The vManage controller (recently rebranded as Cisco SD-WAN Manager) provides visibility into device state and policy application. What it doesn't provide is a service-level view: which sites are affected, how severely, and what is causing the degradation across the WAN hierarchy from site to device to interface. That cross-layer context is what Splunk software delivers.
Prerequisites
Software
This capability is built on a specific set of Splunk apps and Cisco technical add-ons working together:
- Acme SD-WAN Operations Command. This is a private app built on Splunk Enterprise. This is a custom set of dashboards for a fictional ACME network that provides insight into tunnel stability, application path steering, and WAN interface health. While this app is not publicly available, this article demonstrates the power of what you can build on the Splunk platform to achieve this use case. The exact SPL for some of the searches is given to get you started.
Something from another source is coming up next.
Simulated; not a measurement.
{"formula": "Ba2CaWO6", "space_group": "C2/m", "property": "Seebeck coefficient against doping and temperature", "of": {"carriers": "holes"}, "method": {"name": "Boltzmann equation at a constant relaxation time, on HSE06's bands with spin–orbit coupling, as our own script fitted them to its levels and r²SCAN's", "program": "The DFT code and BoltzTraP2 26.3.1", "known_error": "In our only tests with gaps over 1 eV in r²SCAN, on three oxides and TiCoSb, whose gaps reach 2.2 eV, it fell short of all 14 measured coefficients, typically by a third."}, "notes": ["BoltzTraP2 interpolated the bands from 338 k-points that symmetry leaves distinct, and misses further points near the edges by about 1 meV.", "Each mass is that of one parabolic band with as many holes and the same conductivity or Seebeck coefficient.", "The values without an axis are for grains of all orientations side by side. In so low a symmetry the axes are the conductivity's principal ones, which are found anew at each doping and temperature.", "While one sign of carrier conducts, the coefficient depends on how the relaxation time changes with energy, and not on its length. The second set of values has scattering in proportion to the density of states, which in doped crystals missed measurements by more, nearly always falling short, and sometimes had the wrong sign.", "Doping only moves the Fermi level in the static crystal's bands, which is crude at 10²¹ per cm³. Phonon drag and polarons are left out, and whether the crystal can be so doped or so heated isn't calculated.", "The remaining notes are on the crystal's structure and ground state.", "In a wide-gap oxide of Ti, V, Nb, Ta, Mo or W, the gap in r²SCAN is typically 0 to 15% below the measured edge of absorption, by our tests."], "caution": "Some of these results are doubtful; see the notes after them.", "values": {"net_doping_per_cm3": [1e+18, 1e+19, 1e+20, 1e+21], "seebeck_coefficient_microvolt_per_K": {"300 K": [783, 585, 387, 193], "600 K": [841, 643, 444, 246], "900 K": [871, 673, 474, 276]}, "seebeck_coefficient_with_scattering_by_density_of_states_microvolt_per_K": {"300 K": [754, 555, 358, 172], "600 K": [824, 625, 427, 230], "900 K": [858, 660, 461, 263]}, "seebeck_coefficient_by_axis_microvolt_per_K": {"best conducting": {"300 K": [780, 582, 384, 190], "600 K": [840, 641, 443, 245], "900 K": [870, 671, 473, 274]}, "second": {"300 K": [779, 581, 383, 189], "600 K": [840, 642, 444, 246], "900 K": [873, 674, 476, 278]}, "third": {"300 K": [791, 593, 395, 201], "600 K": [844, 645, 447, 248], "900 K": [872, 674, 475, 276]}}, "conductivity_over_relaxation_time_1e18_per_ohm_m_s": {"300 K": [0.0094, 0.094, 0.93, 9.1], "600 K": [0.0083, 0.083, 0.83, 8.1], "900 K": [0.0072, 0.072, 0.72, 7.0]}, "conductivity_over_relaxation_time_by_axis_1e18_per_ohm_m_s": {"best conducting": {"300 K": [0.01, 0.1, 1.0, 9.8], "600 K": [0.0088, 0.088, 0.87, 8.5], "900 K": [0.0076, 0.076, 0.75, 7.4]}, "second": {"300 K": [0.0097, 0.097, 0.96, 9.3], "600 K": [0.0084, 0.084, 0.83, 8.1], "900 K": [0.0073, 0.073, 0.73, 7.1]}, "third": {"300 K": [0.0083, 0.083, 0.83, 8.3], "600 K": [0.0077, 0.077, 0.77, 7.6], "900 K": [0.0067, 0.067, 0.67, 6.6]}}, "fermi_level_below_the_valence_band_top_eV": {"300 K": [-0.18, -0.12, -0.06, 0.01], "600 K": [-0.4, -0.28, -0.16, -0.03], "900 K": [-0.64, -0.46, -0.28, -0.1]}, "conductivity_mass_in_electron_masses": {"300 K": [3.0, 3.0, 3.0, 3.1], "600 K": [3.4, 3.4, 3.4, 3.5], "900 K": [3.9, 3.9, 3.9, 4.0]}, "seebeck_mass_in_electron_masses": {"300 K": [9.4, 9.4, 9.4, 9.0], "600 K": [7.4, 7.4, 7.4, 7.1], "900 K": [6.2, 6.2, 6.2, 6.0]}, "highest_power_factor_over_relaxation_time_1e10_W_per_m_K2_s": {"300 K": 34, "600 K": 49, "900 K": 53}, "doping_at_that_power_factor_per_cm3": {"300 K": 1e+21, "600 K": 1e+21, "900 K": 1e+21}, "seebeck_coefficient_at_that_power_factor_microvolt_per_K": {"300 K": 193, "600 K": 246, "900 K": 276}, "gap_of_these_bands_eV": 4.34}, "structure": {"cell": {"a": 10.282, "b": 5.933, "c": 5.962, "beta": 125.35}, "sites": [["Ba", "4i", 0.2498, 0, 0.7487], ["Ca", "2a", 0, 0, 0], ["W", "2d", 0, 0.5, 0.5], ["O", "4i", 0.272, 0, 0.2342], ["O", "8j", 0.0195, 0.2708, 0.2922]], "relaxed_in": "r²SCAN", "starting_structure": "a calculated one from the Materials Project"}, "ground_state": {"method": "r²SCAN", "program": "dft", "energy_above_hull_meV_per_atom": 0, "magnetic_order": "none"}, "notes_on_the_results": {"notes": ["The bands are r²SCAN's, corrected by a fit to HSE06's own levels at 58 k-points. Near the edges the fit misses a point that is left out of it by about 2 meV, on average.", "The bands have a gap of 4.34 eV, against a gap of 3.33 eV in r²SCAN with spin–orbit coupling.", "Within 0.3 eV of their top, the valence bands have maxima at the zone-boundary point k = (0.5, 0.5, −0.5) (2 valleys), at Γ (one valley, 0.01 eV lower), at Γ (one valley, shared by 2 bands, 0.06 eV lower), at Γ (one valley, 0.25 eV lower) and further off at other points. Here k is in the reciprocal axes of the conventional cell. Valleys with a barrier of under 15 meV between them count as one.", "The highest power factor is sought among the dopings of 10¹⁷ to 10²¹ per cm³ that give the coefficient the carriers' own sign, and leave the Fermi level within 0.5 eV of the gap. At 300, 600 and 900 K it is still rising at one of those limits."]}, "run_times": {"this_property": ["r²SCAN+SOC single point with band energies, 6 runs (10 atoms, 4×4×4 k-mesh): from 7 s (bands at 5 k-points) to 24 s (bands at 137 k-points) on 16 vCPUs (AMD EPYC), summing to 86 s.", "Gaussian-process model of a hybrid's correction to the bands, 3 runs: 2 to 3 s each on 4 vCPUs (AMD EPYC), summing to 7 s.", "HSE06+SOC single point with band energies, 2 runs (10 atoms, 3×3×3 k-mesh, light settings): 55 s (bands at 20 k-points) and 61 s (bands at 28 k-points) on 16 vCPUs (AMD EPYC).", "BoltzTraP2, band interpolation and Boltzmann transport (10 atoms, 12 bands, 338 irreducible k-points): 10 s on 4 vCPUs (AMD EPYC).", "BoltzTraP2, band interpolation and search for valleys (10 atoms, 12 bands, 338 irreducible k-points): 6 s on 4 vCPUs (AMD EPYC).", "Together these used 55 vCPU-minutes."]}}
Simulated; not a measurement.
{"formula": "Ba2WO3F4", "space_group": "Cc", "property": "point defect", "of": {"defect": "O vacancy", "site": ["O", "4a", 0.0583, 0.4077, 0.1783]}, "method": {"name": "DD-RSH-CAM supercell at one k-point, with the atoms held where r²SCAN left them after a search in PBEsol, and corrected for its size", "program": "VASP 6.6.1, with our DFT code for the band gap and the permittivities, and pydefect 0.10.1 for the correction", "known_error": "Seven anion vacancies' levels were 0.2 eV from measured ones on average."}, "notes": ["Only the nearest neighbours are listed, so longer bonds may be left out.", "The remaining notes are on the crystal's structure and ground state.", "In a wide-gap oxide of Ti, V, Nb, Ta, Mo or W, the gap in r²SCAN is typically 0 to 15% below the measured edge of absorption, by our tests.", "With spin–orbit coupling a gap in r²SCAN is usually too narrow, so it needn't be nearer the real one than the gap without."], "caution": "Some of these results are doubtful; see the notes after them.", "structure": {"cell": {"a": 11.481, "b": 9.438, "c": 7.186, "beta": 126.06}, "sites": [["Ba", "4a", 0, 0.1181, 0], ["Ba", "4a", 0.2076, 0.3246, 0.6716], ["W", "4a", 0.3827, 0.031, 0.5483], ["O", "4a", 0.0583, 0.4077, 0.1783], ["O", "4a", 0.2833, 0.1835, 0.3929], ["O", "4a", 0.3674, 0.0607, 0.7919], ["F", "4a", 0.0022, 0.1507, 0.3785], ["F", "4a", 0.1886, 0.0834, 0.893], ["F", "4a", 0.32, 0.4628, 0.0567], ["F", "4a", 0.4619, 0.1664, 0.1905]], "relaxed_in": "r²SCAN", "starting_structure": "a calculated one from the Materials Project"}, "values": {"host_band_gap_eV": 7.4, "stable_charges": [2, 1, 0], "further_charges_may_be_stable": true, "transition_levels": [{"charges": "+2/+1", "above_valence_band_eV": 4.57, "below_conduction_band_eV": 2.83}, {"charges": "+1/0", "above_valence_band_eV": 6.55, "below_conduction_band_eV": 0.85}]}, "ground_state": {"method": "r²SCAN", "program": "our DFT code", "energy_above_hull_meV_per_atom": 0, "magnetic_order": "none"}, "notes_on_the_results": {"notes": ["Charges from +2 to 0 were calculated, in a supercell of 80 atoms whose images lie 11.5 Å apart. There, at one mean-value k-point, away from Γ, VASP relaxed seven defect structures with PBEsol, and then, with r²SCAN, the best at each charge that the defect held. A relaxation stops, often at its first step in the second functional, once it is predicted to gain under 4 meV more in the first or 8 meV in the second, and that gain is counted. One that runs out of steps may have up to 50 meV left. The size correction (after Kumagai and Oba) uses a static permittivity of 10.4 to 19.5 by axis. Of three sites it is on the one that is lowest at a charge of +2, by 0.12 and 0.48 eV in PBEsol. Its other charges were started only there, and on another site its levels may differ.", "VASP then ran DD-RSH-CAM on three of the defect's structures and on the perfect cell, with the atoms held. Those are the states that were stable in r²SCAN or might become so, and the hybrid hasn't tested any other charge. The valence-band top is the perfect cell's highest level, moved by r²SCAN's step from its k-point to the true top, and the gap of 7.4 eV is DD-RSH-CAM's by our DFT code. These values leave out spin–orbit coupling, which narrows the ground state's gap by 0.11 eV. DD-RSH-CAM's share of exact exchange falls from 100% at short range to 33% at long range, which is the inverse of the crystal's electronic permittivity, and is half way between at 0.3 Å. Where a band edge is made of d levels whose shell isn't full, DD-RSH-CAM's gap can be far too wide: by 1 to 3 eV in the monoxides from MnO to NiO (Liu et al., 2020, J. Phys.: Condens. Matter 32, 015502). In our tests it is 0.7 eV too wide in TiO₂, whose shell is empty, and in LiCoO₂, whose cobalt has no moment, it is 6.5 eV where HSE06 gives 4.2.", "As the Fermi level rises through the gap, the defect's charge goes from +2 to +1, then 0. (+2/+1) lies 4.57 eV above the valence-band top and 2.83 eV below the conduction-band bottom. (+1/0) lies 6.55 eV above the valence-band top and 0.85 eV below the conduction-band bottom. No negative state was found to be stable in the gap.", "Counting from the valence-band top, the study from r²SCAN's energies, in HSE06's gap of 5.3 eV, has (+2/+1) at 3.66 eV; (+1/0) at 4.74 eV. That puts (+2/+1) 1.63 eV and (+1/0) 0.56 eV below HSE06's conduction-band bottom.", "At a charge of +2, one F atom nearby moves 2.7 Å, into the empty site, and then has 1 W at 1.91 Å. At a charge of +1, with one unpaired electron and 82% of the atoms' spin on one W, one F atom nearby moves 2.7 Å, into the empty site, and then has 1 W at 1.95 Å. At a charge of 0, one F atom nearby moves 2.7 Å, into the empty site, and then has 1 W at 1.98 Å and 1 Ba at 2.89 Å.", "At a charge of 0, DD-RSH-CAM leaves a force of 2.3 eV/Å, net of any in the perfect cell, on an atom, so that state might gain up to some tenths of an eV by relaxing.", "No run was made at a negative charge, since the search stops where PBEsol shows no level of the defect's own for more electrons, so such a state isn't ruled out.", "The study in r²SCAN has these doubts, which the hybrid hasn't tested. With the Fermi level at the conduction-band bottom, F on O's site and a distant vacancy of F together cost 1.6 eV less, so there this vacancy may turn into such a pair."]}, "run_times": {"this_property": ["Our DFT code, r²SCAN DFPT permittivity and Born charges with their ground state (20 atoms, 32 k-points, further k-points of its own for the field's response): 19 s on 16 vCPUs (AMD EPYC).", "Our DFT code, RPA@r²SCAN dielectric matrix at one q-point with its ground state (20 atoms, 2 k-points, 1,313 empty bands, 150 eV screening cutoff): 19 s on 16 vCPUs (AMD EPYC).", "Our DFT code, DD-RSH-CAM single point (20 atoms, 18 k-points): 35 s on 16 vCPUs (Intel Xeon 6975P-C).", "Our DFT code, DD-RSH-CAM's screened stand-in single point with band energies (20 atoms, 18 k-points, bands at 2 k-points): 3.1 min on 16 vCPUs (Intel Xeon).", "Our DFT code, r²SCAN single point (20 atoms, 32 k-points): 19 s on 4 vCPUs (Intel Xeon).", "Our DFT code, HSE06 single point with band energies (20 atoms, 18 k-points, bands at 2 k-points): 53 s on 16 vCPUs (AMD EPYC).", "Our DFT code, r²SCAN single point with band energies (20 atoms, 60 k-points, bands at 4 k-points): 28 s on 4 vCPUs (Intel Xeon).", "Our DFT code, r²SCAN DFPT Γ-point phonons, permittivity and Born charges with their ground state (20 atoms, 32 k-points, further k-points of its own for the field's response): 57 s on 16 vCPUs (AMD EPYC).", "pydefect, finite-size charge corrections, 9 runs: 2 to 4 s each on 4 vCPUs, summing to 22 s.", "Its runs, timed or not, include those on the perfect crystal, and the semilocal search for the defect's structures."]}}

Additional help in building a similar app tailored to your environment is available through the developer documentation or an engagement with Professional Services.
- Cisco Catalyst Add-on. Ingests vManage controller data, device telemetry, tunnel SLA metrics, unified threat defense (UTD) security events, and system logs through the vManage REST API.
- Splunk Stream (NetFlow from vEdge/cEdge). Provide fine-grained flow analysis for application mix, east-west versus internet traffic, and rare application (shadow IT) detection.
- Splunk ITSI (ITSI). Maps SD-WAN telemetry into service trees with site-level health scores. Adaptive thresholding detects degradation before hard thresholds fire.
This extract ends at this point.